Effect of B2O3 on the structure, morphology, and electrochemical properties of hierarchical multilayer carbon nanofiber/MnO2/carbon nanofiber composites

Abstract

One major challenge in capacitor development is achieving high capacitance and large energy density with rapid charge and discharge rates of minutes to seconds. This paper reports boron-containing trilayer structured MnO2/carbon nanofiber composites(PPMnB) as promising supercapacitor electrodes with high electrochemical properties under rapid charge and discharge conditions. Multilayer carbon nanofiber(CNF) composites are designed to maximize the advantages of CNF, MnO2, and boron functional groups when applying functionalized porous CNF containing transition metal composites to supercapacitor electrodes. The PPMnB electrode exhibits a high specific capacitance (215 Fg−1 at 1 mAcm−2), good rate capability (83 % capacity retention at 20 mAcm−2), high energy density (23.5 Whkg−1 at 400 Wkg−1), and good cycling stability (only 6.0 % loss after 10,000 cycles at 1 mAcm−2).
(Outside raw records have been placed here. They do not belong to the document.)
Relaxed structures: P63/mmc C(0001) on P63/mmc Ti2AlN(0001)

13 cells of C(0001) on 9 of Ti2AlN(0001), with [52-70] along [11-20]; the film is strained by +0.8% and +0.8% in the plane and +0.2% along its normal. The learned potential PET-MAD placed the film on the substrate, for up to three pairs of terminations. DFT then relaxed up to 6 Å on each side of the interface, with the rest of the substrate held and the rest of the film rigid, and the same atoms of each slab alone.

The strained slab of P63/mmc C(0001) alone (C104), relaxed in r2SCAN+rVV10:
104
Lattice="8.9254 0 0 -4.4627 7.7296 0 0 0 24" pbc="T T F"
C 7.185 0.077 6.988
C 2.037 0.276 6.992
C 0.663 0.674 6.989
C 4.438 0.87 6.994
C 3.062 1.266 6.99
C 6.841 1.464 6.995
C 5.465 1.862 6.988
C 0.32 2.058 6.993
C -1.057 2.456 6.989
C 2.725 2.653 6.991
C 1.347 3.051 6.992
C 5.127 3.249 6.993
C 3.751 3.646 6.991
C -1.395 3.842 6.991
C 6.155 4.239 6.99
C 1.009 4.439 6.99
C -0.369 4.833 6.992
C 3.41 5.032 6.992
C 2.035 5.429 6.992
C -3.113 5.625 6.991
C 4.435 6.024 6.989
C -0.711 6.221 6.991
C -2.089 6.62 6.99
C 1.696 6.815 6.992
C 0.318 7.212 6.99
C 4.1 7.412 6.993
C 7.298 0.113 10.367
C 5.923 0.512 10.368
C 0.778 0.709 10.365
C -0.599 1.103 10.362
C 3.18 1.305 10.369
C 1.805 1.7 10.369
C 5.582 1.898 10.368
C 4.206 2.296 10.367
C -0.94 2.49 10.364
C 6.609 2.89 10.365
C 1.465 3.087 10.368
C 0.087 3.484 10.37
C 3.868 3.681 10.363
C 2.492 4.079 10.364
C 6.27 4.277 10.369
C 4.894 4.673 10.366
C -0.255 4.871 10.367
C -1.63 5.269 10.367
C 2.148 5.464 10.366
C 0.773 5.862 10.365
C 4.553 6.06 10.37
C 3.175 6.455 10.368
C -1.97 6.655 10.363
C -3.345 7.052 10.367
C 0.434 7.249 10.367
C -0.943 7.648 10.364
C 7.247 0.098 13.74
C 2.097 0.296 13.74
C 0.724 0.693 13.74
C 4.5 0.891 13.74
C 3.127 1.287 13.74
C 6.903 1.486 13.74
C 5.53 1.882 13.74
C 0.381 2.08 13.74
C -0.992 2.476 13.74
C 2.784 2.675 13.74
C 1.411 3.071 13.74
C 5.187 3.269 13.74
C 3.814 3.666 13.74
C -1.335 3.864 13.74
C 6.217 4.26 13.74
C 1.068 4.458 13.74
C -0.305 4.855 13.74
C 3.471 5.053 13.74
C 2.098 5.449 13.74
C -3.052 5.648 13.74
C 4.5 6.044 13.74
C -0.649 6.242 13.74
C -2.022 6.639 13.74
C 1.754 6.837 13.74
C 0.381 7.233 13.74
C 4.157 7.431 13.74
C 7.235 0.078 17.238
C 5.862 0.474 17.239
C 0.713 0.673 17.238
C 8.265 1.069 17.239
C 3.115 1.267 17.238
C 1.742 1.663 17.239
C 5.518 1.862 17.238
C 4.145 2.258 17.239
C -1.004 2.456 17.238
C 6.549 2.853 17.239
C 1.399 3.051 17.238
C 0.026 3.447 17.239
C 3.802 3.645 17.238
C 2.429 4.042 17.239
C 6.205 4.24 17.238
C 4.832 4.636 17.239
C -0.317 4.835 17.238
C -1.69 5.231 17.239
C 2.086 5.429 17.238
C 0.713 5.825 17.239
C 4.489 6.024 17.238
C 3.116 6.42 17.239
C -2.034 6.618 17.238
C -3.407 7.015 17.239
C 0.369 7.213 17.238
C -1.004 7.609 17.239

Relaxed structures from a DFT study of the reaction H* → H(g) (desorption of a radical) at a surface P atom on H-covered GaP(001)-2×2

They can include metastable forms and reference structures, such as a clean host or a free molecule. Learned potentials proposed many of the starting structures, and made any amorphous part.

A slab (Ga24H16P32), relaxed in r2SCAN+rVV10 with the first 28 atoms held:
72
Lattice="10.8736 0 0 0 10.8736 0 0 0 22.5" pbc="T T F"
H 0.59 0.59 6
H 6.027 0.59 6
H 2.128 2.128 6
H 7.565 2.128 6
H 4.846 4.846 6
H 10.283 4.846 6
H 0.59 6.027 6
H 6.027 6.027 6
H 2.128 7.565 6
H 7.565 7.565 6
H 4.846 10.283 6
H 10.283 10.283 6
P 1.359 1.359 6.929
P 6.796 1.359 6.929
P 4.078 4.078 6.929
P 9.514 4.078 6.929
P 1.359 6.796 6.929
P 6.796 6.796 6.929
P 4.078 9.514 6.929
P 9.514 9.514 6.929
Ga 2.718 0 8.288
Ga 8.155 0 8.288
Ga 0 2.718 8.288
Ga 5.437 2.718 8.288
Ga 2.718 5.437 8.288
Ga 8.155 5.437 8.288
Ga 0 8.155 8.288
Ga 5.437 8.155 8.288
P 9.464 1.435 9.65
P 6.868 4.029 9.641
P 1.352 4.111 9.643
P 4.027 6.871 9.65
P 1.431 9.466 9.641
P 6.789 9.548 9.643
P 4.115 1.349 9.651
P 9.551 6.786 9.651
Ga 0.03 0.025 10.838
Ga 5.467 5.462 10.839
Ga 2.772 2.777 10.898
Ga 8.209 8.214 10.898
Ga 5.475 0.021 11.125
Ga 0.038 5.457 11.125
Ga 8.205 2.786 11.167
Ga 2.768 8.222 11.167
P 1.391 1.39 12.137
P 6.828 6.827 12.137
P 4.13 4.129 12.171
P 9.567 9.566 12.171
P 6.835 1.397 12.574
P 9.564 4.126 12.603
P 1.398 6.834 12.574
P 4.127 9.563 12.603
Ga 2.689 0.26 13.722
Ga 0.109 2.537 13.721
Ga 5.27 2.82 13.729
Ga 2.973 5.422 13.729
Ga 8.126 5.697 13.722
Ga 5.546 7.974 13.721
Ga 10.707 8.257 13.729
Ga 8.41 10.859 13.729
P 2.034 3.486 14.836
P 6.206 4.751 14.85
P 7.47 8.923 14.836
P 0.769 10.188 14.85
P 3.602 1.916 15.144
P 9.038 7.353 15.144
P 10.073 0.888 15.156
P 4.636 6.324 15.156
H 1.692 3.812 16.169
H 6.545 4.428 16.184
H 7.128 9.25 16.169
H 1.108 9.864 16.184

A slab (Ga24H15P32, net moment 1 μB), relaxed in r2SCAN+rVV10 with the first 28 atoms held:
71
Lattice="10.8736 0 0 0 10.8736 0 0 0 22.5" pbc="T T F"
H 0.59 0.59 6
H 6.027 0.59 6
H 2.128 2.128 6
H 7.565 2.128 6
H 4.846 4.846 6
H 10.283 4.846 6
H 0.59 6.027 6
H 6.027 6.027 6
H 2.128 7.565 6
H 7.565 7.565 6
H 4.846 10.283 6
H 10.283 10.283 6
P 1.359 1.359 6.929
P 6.796 1.359 6.929
P 4.078 4.078 6.929
P 9.514 4.078 6.929
P 1.359 6.796 6.929
P 6.796 6.796 6.929
P 4.078 9.514 6.929
P 9.514 9.514 6.929
Ga 2.718 0 8.288
Ga 8.155 0 8.288
Ga 0 2.718 8.288
Ga 5.437 2.718 8.288
Ga 2.718 5.437 8.288
Ga 8.155 5.437 8.288
Ga 0 8.155 8.288
Ga 5.437 8.155 8.288
P 4.115 1.347 9.648
P 6.866 4.032 9.645
P 1.349 4.113 9.641
P 9.552 6.786 9.647
P 1.432 9.465 9.641
P 6.787 9.55 9.64
P 9.461 1.437 9.65
P 4.029 6.869 9.653
Ga 0.029 0.025 10.836
Ga 2.77 2.774 10.89
Ga 5.468 5.463 10.851
Ga 8.211 8.215 10.89
Ga 5.476 0.025 11.126
Ga 0.032 5.456 11.126
Ga 8.202 2.787 11.172
Ga 2.771 8.219 11.168
P 1.389 1.391 12.132
P 6.84 6.832 12.134
P 4.124 4.118 12.168
P 9.565 9.567 12.166
P 6.83 1.399 12.58
P 9.56 4.13 12.61
P 1.393 6.834 12.575
P 4.126 9.565 12.604
Ga 2.684 0.261 13.718
Ga 0.101 2.533 13.716
Ga 2.937 5.387 13.723
Ga 8.121 5.696 13.746
Ga 5.582 8.008 13.715
Ga 10.704 8.261 13.726
Ga 8.413 10.866 13.724
Ga 5.269 2.823 13.751
P 2.022 3.468 14.846
P 6.214 4.741 14.842
P 7.488 8.934 14.847
P 0.768 10.189 14.845
P 3.594 1.905 15.149
P 4.695 6.265 15.055
P 10.072 0.888 15.156
P 9.049 7.359 15.15
H 1.68 3.805 16.176
H 7.135 9.259 16.177
H 1.107 9.866 16.179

In addition, the asymmetric capacitor of the PPMnB(25) and PPB(0) used as the positive and negative electrode shows excellent electrochemical performance, including an excellent energy density of 46.3 Whkg−1 at a maximum voltage of 1.4 V. High electrochemical performance is achieved through the combined effects of the hierarchical porosity of CNF, high electrochemical activity of MnO2, and increased electrical conductivity by boron functional groups in each layer.